● WHAT IS NEEDED: The passage on flocculant use in dewatering attaches three-digit numbers to some of the things it names. List each different number once, in order of first appearance, with every name it is attached to.

● DOCUMENT SEGMENT:

==============================

Flocculants may be in the form of polymers.
[0024] Flocculant may function to agglomerate solid particles into
clusters, facilitating dewatering of the conditioned feed 132 to
the filter. Due to the cost of flocculant, it may be preferable to
minimize the amount of flocculant used. Total cost of ownership for
fine material dewatering processes using state-of-the art devices
and methods may be extremely high, due to excessive flocculant
consumption. Indeed, in some operations, the cost of the flocculant
used on an annual basis may be in excess of the cost of the filter
media used on a belt filter. Further, it is anticipated that in
certain operations, the amount of flocculant used may be decreased
by half, resulting in a savings approaching the cost of the filter
media used. In some processes, where floc consumption is even more
significant, the cost savings realized from reduced flocculant
usage exhibited may even offset the cost of the entire filter in a
short period of time. However, if too little flocculant is used,
the slurry may not be well-flocculated or not be conditioned for
efficient water removal and therefore, system performance is
reduced, wear may increase, it may be more difficult to remove
water from the paste, and a higher concentration of water in the
dried filter cake 150 may be expected. Moreover, losses of solids
to the filtrate 140 due to poor conditioning of feed slurry 132 to
the filter 130 may cause filter media and other component damage.

==============================

● EXTRACTED MATERIAL:
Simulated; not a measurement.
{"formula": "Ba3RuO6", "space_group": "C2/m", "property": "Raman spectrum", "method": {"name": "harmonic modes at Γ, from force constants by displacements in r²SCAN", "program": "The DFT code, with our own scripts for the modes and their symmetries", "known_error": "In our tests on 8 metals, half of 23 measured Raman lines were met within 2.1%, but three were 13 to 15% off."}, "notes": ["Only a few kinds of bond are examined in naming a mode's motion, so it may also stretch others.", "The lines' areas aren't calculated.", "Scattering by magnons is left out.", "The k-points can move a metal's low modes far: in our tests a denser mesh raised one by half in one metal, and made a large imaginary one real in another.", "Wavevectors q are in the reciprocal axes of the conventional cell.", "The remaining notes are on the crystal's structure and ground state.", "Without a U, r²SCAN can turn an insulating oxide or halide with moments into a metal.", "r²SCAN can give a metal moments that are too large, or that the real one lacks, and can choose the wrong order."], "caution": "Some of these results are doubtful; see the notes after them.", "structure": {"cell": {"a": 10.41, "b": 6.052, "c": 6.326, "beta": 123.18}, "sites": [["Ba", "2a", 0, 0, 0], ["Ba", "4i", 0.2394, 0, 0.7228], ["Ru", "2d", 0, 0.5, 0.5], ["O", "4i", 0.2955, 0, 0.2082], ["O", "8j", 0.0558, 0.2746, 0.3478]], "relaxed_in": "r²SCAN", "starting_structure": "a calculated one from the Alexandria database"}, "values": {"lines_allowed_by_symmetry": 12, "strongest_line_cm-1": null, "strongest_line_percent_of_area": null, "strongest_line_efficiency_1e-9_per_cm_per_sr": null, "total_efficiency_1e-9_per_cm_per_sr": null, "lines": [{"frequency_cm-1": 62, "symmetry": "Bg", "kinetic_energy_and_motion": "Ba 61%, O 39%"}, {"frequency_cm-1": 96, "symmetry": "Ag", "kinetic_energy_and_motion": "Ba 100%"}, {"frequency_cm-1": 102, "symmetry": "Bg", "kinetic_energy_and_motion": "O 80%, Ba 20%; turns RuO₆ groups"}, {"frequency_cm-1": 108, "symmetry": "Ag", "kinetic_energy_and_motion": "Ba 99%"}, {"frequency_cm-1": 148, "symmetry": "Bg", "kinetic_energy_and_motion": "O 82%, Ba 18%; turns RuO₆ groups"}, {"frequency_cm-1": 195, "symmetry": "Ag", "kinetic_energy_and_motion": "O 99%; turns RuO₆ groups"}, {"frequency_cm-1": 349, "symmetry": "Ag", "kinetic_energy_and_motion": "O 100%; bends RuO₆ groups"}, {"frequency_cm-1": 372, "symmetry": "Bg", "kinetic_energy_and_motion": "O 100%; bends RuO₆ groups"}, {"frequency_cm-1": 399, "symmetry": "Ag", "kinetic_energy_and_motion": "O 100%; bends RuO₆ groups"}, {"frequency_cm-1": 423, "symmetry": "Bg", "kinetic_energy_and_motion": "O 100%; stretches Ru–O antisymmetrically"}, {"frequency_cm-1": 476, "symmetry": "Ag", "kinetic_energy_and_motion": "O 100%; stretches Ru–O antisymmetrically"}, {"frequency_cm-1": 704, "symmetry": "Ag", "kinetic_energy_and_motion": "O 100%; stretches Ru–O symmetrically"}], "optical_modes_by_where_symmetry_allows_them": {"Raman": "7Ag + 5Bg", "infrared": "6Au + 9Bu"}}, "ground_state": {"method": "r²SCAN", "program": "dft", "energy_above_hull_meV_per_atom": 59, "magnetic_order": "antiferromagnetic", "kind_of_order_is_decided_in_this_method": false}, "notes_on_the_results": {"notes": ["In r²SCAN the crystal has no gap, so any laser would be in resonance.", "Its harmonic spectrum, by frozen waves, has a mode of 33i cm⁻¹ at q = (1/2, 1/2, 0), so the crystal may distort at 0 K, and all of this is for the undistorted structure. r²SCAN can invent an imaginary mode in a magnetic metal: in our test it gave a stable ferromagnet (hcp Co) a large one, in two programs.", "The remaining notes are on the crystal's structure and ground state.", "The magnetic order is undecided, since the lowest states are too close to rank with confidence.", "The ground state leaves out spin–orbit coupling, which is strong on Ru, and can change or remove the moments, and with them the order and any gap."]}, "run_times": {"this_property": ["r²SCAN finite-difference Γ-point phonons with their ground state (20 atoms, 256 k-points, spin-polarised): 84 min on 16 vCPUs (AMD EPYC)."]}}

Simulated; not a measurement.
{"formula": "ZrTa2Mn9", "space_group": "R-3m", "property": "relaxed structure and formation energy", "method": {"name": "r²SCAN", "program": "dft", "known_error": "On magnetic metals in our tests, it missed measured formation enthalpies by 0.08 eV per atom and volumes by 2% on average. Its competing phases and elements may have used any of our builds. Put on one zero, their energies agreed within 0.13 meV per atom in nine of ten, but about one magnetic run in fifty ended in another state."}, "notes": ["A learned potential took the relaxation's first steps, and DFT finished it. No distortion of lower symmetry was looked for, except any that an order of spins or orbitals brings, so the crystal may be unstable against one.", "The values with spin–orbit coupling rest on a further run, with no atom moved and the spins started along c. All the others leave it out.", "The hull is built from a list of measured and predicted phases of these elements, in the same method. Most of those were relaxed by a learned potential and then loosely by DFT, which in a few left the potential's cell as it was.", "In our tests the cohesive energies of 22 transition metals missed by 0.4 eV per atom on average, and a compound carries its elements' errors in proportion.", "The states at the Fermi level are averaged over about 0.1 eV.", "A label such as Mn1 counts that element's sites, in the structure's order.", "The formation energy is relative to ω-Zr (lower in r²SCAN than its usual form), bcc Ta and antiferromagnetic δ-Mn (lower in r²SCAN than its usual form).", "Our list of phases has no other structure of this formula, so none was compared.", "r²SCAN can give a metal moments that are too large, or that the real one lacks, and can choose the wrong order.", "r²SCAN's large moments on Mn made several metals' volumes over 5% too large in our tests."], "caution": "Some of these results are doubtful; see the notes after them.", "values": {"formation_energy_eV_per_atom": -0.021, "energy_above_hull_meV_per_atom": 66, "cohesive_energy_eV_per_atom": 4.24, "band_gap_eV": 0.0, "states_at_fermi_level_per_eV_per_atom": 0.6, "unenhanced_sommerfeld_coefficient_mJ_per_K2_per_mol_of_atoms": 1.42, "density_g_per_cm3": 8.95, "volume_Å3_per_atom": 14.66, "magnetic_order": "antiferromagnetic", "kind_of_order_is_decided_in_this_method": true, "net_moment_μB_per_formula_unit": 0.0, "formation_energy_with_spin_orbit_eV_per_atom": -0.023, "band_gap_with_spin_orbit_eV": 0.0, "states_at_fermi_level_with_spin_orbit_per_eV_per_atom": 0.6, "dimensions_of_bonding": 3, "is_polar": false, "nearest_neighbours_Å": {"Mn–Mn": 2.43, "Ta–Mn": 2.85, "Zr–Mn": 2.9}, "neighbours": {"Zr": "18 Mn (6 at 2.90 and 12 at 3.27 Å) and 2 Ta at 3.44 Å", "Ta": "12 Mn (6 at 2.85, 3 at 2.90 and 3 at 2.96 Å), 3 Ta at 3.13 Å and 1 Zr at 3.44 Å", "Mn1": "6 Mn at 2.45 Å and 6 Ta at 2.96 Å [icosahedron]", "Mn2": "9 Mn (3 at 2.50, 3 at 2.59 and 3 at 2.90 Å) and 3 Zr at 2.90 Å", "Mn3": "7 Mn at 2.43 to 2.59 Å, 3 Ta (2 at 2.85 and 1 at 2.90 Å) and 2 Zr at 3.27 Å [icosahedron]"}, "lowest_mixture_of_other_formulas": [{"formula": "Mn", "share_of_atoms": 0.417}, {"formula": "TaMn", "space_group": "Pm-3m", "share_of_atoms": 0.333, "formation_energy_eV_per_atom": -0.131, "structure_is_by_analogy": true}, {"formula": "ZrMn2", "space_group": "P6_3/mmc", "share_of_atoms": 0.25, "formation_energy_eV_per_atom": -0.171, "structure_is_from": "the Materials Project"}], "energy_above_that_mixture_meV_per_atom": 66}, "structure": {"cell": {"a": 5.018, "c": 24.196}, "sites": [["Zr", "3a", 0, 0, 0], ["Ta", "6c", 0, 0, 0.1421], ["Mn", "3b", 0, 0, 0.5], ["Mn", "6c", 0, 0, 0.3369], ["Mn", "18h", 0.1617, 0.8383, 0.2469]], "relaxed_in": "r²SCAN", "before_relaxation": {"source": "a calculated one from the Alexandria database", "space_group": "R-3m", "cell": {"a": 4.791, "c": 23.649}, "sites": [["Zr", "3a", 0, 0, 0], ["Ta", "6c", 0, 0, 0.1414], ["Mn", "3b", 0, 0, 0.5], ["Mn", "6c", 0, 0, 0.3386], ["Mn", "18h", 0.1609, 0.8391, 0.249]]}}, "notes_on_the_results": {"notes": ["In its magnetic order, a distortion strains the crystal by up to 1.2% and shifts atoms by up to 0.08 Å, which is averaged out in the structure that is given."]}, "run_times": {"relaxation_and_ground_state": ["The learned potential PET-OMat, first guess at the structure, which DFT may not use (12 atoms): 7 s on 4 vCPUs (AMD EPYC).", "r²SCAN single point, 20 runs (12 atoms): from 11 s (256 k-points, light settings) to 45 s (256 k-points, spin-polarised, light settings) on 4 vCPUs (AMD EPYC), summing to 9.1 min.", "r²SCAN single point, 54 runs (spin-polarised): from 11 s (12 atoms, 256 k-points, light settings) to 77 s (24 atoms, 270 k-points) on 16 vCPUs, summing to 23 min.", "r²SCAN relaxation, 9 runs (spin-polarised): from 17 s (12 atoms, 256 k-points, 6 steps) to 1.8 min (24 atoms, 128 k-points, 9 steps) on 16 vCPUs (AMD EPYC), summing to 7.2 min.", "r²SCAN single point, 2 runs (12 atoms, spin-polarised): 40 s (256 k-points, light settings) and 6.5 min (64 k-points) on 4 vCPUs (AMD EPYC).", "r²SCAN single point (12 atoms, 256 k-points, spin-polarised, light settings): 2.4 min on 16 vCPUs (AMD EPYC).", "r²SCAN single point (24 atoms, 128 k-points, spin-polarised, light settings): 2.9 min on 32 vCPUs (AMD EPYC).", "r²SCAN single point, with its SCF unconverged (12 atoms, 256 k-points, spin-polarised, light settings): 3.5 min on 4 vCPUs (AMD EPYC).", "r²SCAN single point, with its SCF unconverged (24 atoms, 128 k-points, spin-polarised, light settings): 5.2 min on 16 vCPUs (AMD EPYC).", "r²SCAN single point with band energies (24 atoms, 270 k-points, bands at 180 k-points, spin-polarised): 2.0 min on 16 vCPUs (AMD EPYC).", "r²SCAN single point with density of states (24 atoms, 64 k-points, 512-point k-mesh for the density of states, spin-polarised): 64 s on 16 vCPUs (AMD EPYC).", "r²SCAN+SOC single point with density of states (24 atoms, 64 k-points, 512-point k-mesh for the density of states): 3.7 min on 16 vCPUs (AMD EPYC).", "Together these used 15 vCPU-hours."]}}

==============================

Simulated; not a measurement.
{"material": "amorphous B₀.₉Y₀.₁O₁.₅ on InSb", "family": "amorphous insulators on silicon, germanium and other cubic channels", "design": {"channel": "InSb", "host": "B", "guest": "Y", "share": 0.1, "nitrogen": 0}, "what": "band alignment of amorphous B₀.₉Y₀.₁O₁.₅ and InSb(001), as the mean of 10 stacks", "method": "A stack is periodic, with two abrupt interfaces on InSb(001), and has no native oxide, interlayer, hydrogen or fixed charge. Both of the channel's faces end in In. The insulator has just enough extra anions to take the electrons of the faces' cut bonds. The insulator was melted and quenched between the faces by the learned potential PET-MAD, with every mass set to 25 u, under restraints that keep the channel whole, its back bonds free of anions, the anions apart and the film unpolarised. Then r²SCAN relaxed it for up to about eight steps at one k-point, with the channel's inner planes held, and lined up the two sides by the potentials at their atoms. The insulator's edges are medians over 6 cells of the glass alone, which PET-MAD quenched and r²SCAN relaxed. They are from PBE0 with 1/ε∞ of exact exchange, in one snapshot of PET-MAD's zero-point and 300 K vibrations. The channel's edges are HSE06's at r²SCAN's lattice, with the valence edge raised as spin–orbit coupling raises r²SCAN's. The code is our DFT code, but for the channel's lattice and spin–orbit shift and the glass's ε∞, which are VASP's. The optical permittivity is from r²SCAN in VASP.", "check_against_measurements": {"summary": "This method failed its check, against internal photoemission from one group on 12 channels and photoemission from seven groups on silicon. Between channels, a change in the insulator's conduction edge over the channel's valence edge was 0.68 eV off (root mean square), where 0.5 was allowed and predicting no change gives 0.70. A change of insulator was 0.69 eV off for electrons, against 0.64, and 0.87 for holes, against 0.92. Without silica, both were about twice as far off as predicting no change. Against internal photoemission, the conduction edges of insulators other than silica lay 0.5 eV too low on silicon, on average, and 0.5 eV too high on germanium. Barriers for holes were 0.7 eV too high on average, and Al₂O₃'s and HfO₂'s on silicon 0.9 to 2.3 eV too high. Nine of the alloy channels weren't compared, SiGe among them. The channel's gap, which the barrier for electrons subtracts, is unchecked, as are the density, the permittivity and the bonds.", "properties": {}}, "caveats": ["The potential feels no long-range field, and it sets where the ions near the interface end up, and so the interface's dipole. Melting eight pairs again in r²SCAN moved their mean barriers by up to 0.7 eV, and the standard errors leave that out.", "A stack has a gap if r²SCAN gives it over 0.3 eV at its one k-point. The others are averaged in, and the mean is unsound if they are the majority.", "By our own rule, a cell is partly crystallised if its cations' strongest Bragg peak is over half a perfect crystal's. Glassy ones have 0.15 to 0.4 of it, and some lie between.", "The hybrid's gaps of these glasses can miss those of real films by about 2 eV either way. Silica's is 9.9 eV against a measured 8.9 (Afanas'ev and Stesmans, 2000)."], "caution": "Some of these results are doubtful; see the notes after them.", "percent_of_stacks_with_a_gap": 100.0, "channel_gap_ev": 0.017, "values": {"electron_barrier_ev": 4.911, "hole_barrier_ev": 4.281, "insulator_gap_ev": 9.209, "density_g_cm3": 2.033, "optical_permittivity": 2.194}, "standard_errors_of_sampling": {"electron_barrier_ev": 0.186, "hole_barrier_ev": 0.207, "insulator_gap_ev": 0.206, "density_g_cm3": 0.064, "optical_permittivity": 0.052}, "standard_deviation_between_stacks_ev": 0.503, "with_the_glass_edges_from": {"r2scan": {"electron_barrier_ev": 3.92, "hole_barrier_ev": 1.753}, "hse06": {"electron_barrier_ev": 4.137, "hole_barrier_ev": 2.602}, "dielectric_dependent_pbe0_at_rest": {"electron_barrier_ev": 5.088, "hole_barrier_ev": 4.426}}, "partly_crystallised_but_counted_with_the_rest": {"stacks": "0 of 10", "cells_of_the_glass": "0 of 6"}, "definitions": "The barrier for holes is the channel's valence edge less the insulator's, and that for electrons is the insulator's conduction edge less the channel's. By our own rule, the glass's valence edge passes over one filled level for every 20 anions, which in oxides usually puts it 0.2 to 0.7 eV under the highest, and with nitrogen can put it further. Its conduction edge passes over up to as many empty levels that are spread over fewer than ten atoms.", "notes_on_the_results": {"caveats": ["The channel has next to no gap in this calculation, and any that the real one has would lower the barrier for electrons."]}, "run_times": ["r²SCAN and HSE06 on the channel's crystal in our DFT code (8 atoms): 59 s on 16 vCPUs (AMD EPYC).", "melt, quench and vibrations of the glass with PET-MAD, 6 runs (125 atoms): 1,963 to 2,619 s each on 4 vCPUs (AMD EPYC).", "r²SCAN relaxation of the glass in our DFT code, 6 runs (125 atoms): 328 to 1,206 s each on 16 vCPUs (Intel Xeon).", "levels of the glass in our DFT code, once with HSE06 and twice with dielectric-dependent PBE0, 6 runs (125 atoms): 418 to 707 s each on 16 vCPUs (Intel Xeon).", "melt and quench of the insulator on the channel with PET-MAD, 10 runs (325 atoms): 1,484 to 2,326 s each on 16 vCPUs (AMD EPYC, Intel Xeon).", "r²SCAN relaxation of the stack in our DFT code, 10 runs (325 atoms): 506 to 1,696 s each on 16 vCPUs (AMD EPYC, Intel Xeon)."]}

==============================

● YOUR SOLUTION:
- 132: conditioned feed; feed slurry
- 150: dried filter cake
- 140: filtrate
- 130: filter